● Directions for this task: The entries below hold a line with "GaAs0.4375Sb0.5625/In0.4375Ga0.5625As on InP(001)" and a line with "conduction-band offset (Ge". Return those lines and all that lie between them, exactly and only.

----------------------------------------

DFT results

InAs/In₀.₆₂₅Al₀.₃₇₅As₀.₆₂₅Sb₀.₃₇₅ interface on a (001) GaSb substrate
functional: HSE06 with spin–orbit coupling
conduction-band offset (In₀.₆₂₅Al₀.₃₇₅As₀.₆₂₅Sb₀.₃₇₅ minus InAs): 0.633 eV
valence-band offset (InAs minus In₀.₆₂₅Al₀.₃₇₅As₀.₆₂₅Sb₀.₃₇₅): -0.120 eV
theoretical bandgap of InAs: 0.263 eV
theoretical bandgap of In₀.₆₂₅Al₀.₃₇₅As₀.₆₂₅Sb₀.₃₇₅: 0.775 eV

In0.3125Al0.625Ga0.0625As/GaAs0.1875Sb0.8125 on InP(110)
functional: HSE06 with spin–orbit coupling
conduction-band offset (GaAs₀.₁₈₇₅Sb₀.₈₁₂₅ minus In₀.₃₁₂₅Al₀.₆₂₅Ga₀.₀₆₂₅As): 0.135 eV
valence-band offset (In₀.₃₁₂₅Al₀.₆₂₅Ga₀.₀₆₂₅As minus GaAs₀.₁₈₇₅Sb₀.₈₁₂₅): -1.021 eV
theoretical bandgap of In₀.₃₁₂₅Al₀.₆₂₅Ga₀.₀₆₂₅As: 1.511 eV
theoretical bandgap of GaAs₀.₁₈₇₅Sb₀.₈₁₂₅: 0.625 eV

Ge/Al₀.₈₇₅Ga₀.₁₂₅As₀.₆₈₇₅P₀.₃₁₂₅ interface on a (110) Ge substrate
functional: HSE06 with spin–orbit coupling
remark: this method failed a lab check: barrier for electrons
conduction-band offset (Al₀.₈₇₅Ga₀.₁₂₅As₀.₆₈₇₅P₀.₃₁₂₅ minus Ge): -0.017 eV

In₀.₄₃₇₅Ga₀.₅₆₂₅As₀.₅P₀.₅/In₀.₁₈₇₅Al₀.₃₁₂₅Ga₀.₅As interface on a (001) InP substrate
functional: HSE06 with spin–orbit coupling
conduction-band offset (In₀.₁₈₇₅Al₀.₃₁₂₅Ga₀.₅As minus In₀.₄₃₇₅Ga₀.₅₆₂₅As₀.₅P₀.₅): 0.195 eV
valence-band offset (In₀.₄₃₇₅Ga₀.₅₆₂₅As₀.₅P₀.₅ minus In₀.₁₈₇₅Al₀.₃₁₂₅Ga₀.₅As): -0.033 eV
theoretical bandgap of In₀.₄₃₇₅Ga₀.₅₆₂₅As₀.₅P₀.₅: 0.983 eV
theoretical bandgap of In₀.₁₈₇₅Al₀.₃₁₂₅Ga₀.₅As: 1.145 eV

GaAs/GaP0.5625Sb0.4375 on GaAs(001)
functional: HSE06 with spin–orbit coupling
conduction-band offset (GaP₀.₅₆₂₅Sb₀.₄₃₇₅ minus GaAs): 0.356 eV
valence-band offset (GaAs minus GaP₀.₅₆₂₅Sb₀.₄₃₇₅): -0.317 eV
theoretical bandgap of GaAs: 1.304 eV
theoretical bandgap of GaP₀.₅₆₂₅Sb₀.₄₃₇₅: 1.343 eV

GaAs0.4375Sb0.5625/In0.4375Ga0.5625As on InP(001)
functional: HSE06 with spin–orbit coupling
conduction-band offset (In₀.₄₃₇₅Ga₀.₅₆₂₅As minus GaAs₀.₄₃₇₅Sb₀.₅₆₂₅): -0.482 eV
valence-band offset (GaAs₀.₄₃₇₅Sb₀.₅₆₂₅ minus In₀.₄₃₇₅Ga₀.₅₆₂₅As): 0.417 eV
theoretical bandgap of GaAs₀.₄₃₇₅Sb₀.₅₆₂₅: 0.693 eV
theoretical bandgap of In₀.₄₃₇₅Ga₀.₅₆₂₅As: 0.627 eV

ZnSe/Ge interface on a (110) ZnS₀.₆₂₅Te₀.₃₇₅ substrate
functional: HSE06 with spin–orbit coupling
remark: this method failed a lab check: barrier for electrons
conduction-band offset (Ge minus ZnSe): -0.069 eV
observed: the interface of Ge with ZnSe: conduction band offset = 0.51 eV (in size, average value, amorphous and crystalline Ge, photoemission)

β-Al₁.₂₅In₀.₂₅Ga₀.₅O₃/β-(InₓGa₁₋ₓ)₂O₃ (x = 0.125) interface on a (−201) β-AlIn₀.₂₅Ga₀.₇₅O₃ substrate
functional: a dielectric-dependent hybrid with spin–orbit coupling
conduction-band offset (β-In₀.₂₅Ga₁.₇₅O₃ minus β-Al₁.₂₅In₀.₂₅Ga₀.₅O₃): -0.797 eV
theoretical bandgap of β-Al₁.₂₅In₀.₂₅Ga₀.₅O₃: 5.983 eV
theoretical bandgap of β-In₀.₂₅Ga₁.₇₅O₃: 4.899 eV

* Ni4TiSnO8 (F-43m): GGA-PBEsol (remark: not the ground state) formation energy -1.35 eV/atom
* LuPO4 (P6222), on the lattice of CePO4: GGA-PBEsol electron effective mass 0.51 m_e
* bcc Ag: GGA-PBEsol volume 16.8 Å³/atom [lab value: Ag (Fm-3m): volume = 17.05 Å³/atom (293 K, diffraction)]
* stishovite (O₂Si) (P4₂/mnm): GW (G₀W₀@PBE) calculated band gap 7.50 eV [lab value: optical gap = 8.75 eV (single crystal, 290 K, optical absorption threshold)]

----------------------------------------

● Response:
GaAs0.4375Sb0.5625/In0.4375Ga0.5625As on InP(001)
functional: HSE06 with spin–orbit coupling
conduction-band offset (In₀.₄₃₇₅Ga₀.₅₆₂₅As minus GaAs₀.₄₃₇₅Sb₀.₅₆₂₅): -0.482 eV
valence-band offset (GaAs₀.₄₃₇₅Sb₀.₅₆₂₅ minus In₀.₄₃₇₅Ga₀.₅₆₂₅As): 0.417 eV
theoretical bandgap of GaAs₀.₄₃₇₅Sb₀.₅₆₂₅: 0.693 eV
theoretical bandgap of In₀.₄₃₇₅Ga₀.₅₆₂₅As: 0.627 eV

ZnSe/Ge interface on a (110) ZnS₀.₆₂₅Te₀.₃₇₅ substrate
functional: HSE06 with spin–orbit coupling
remark: this method failed a lab check: barrier for electrons
conduction-band offset (Ge minus ZnSe): -0.069 eV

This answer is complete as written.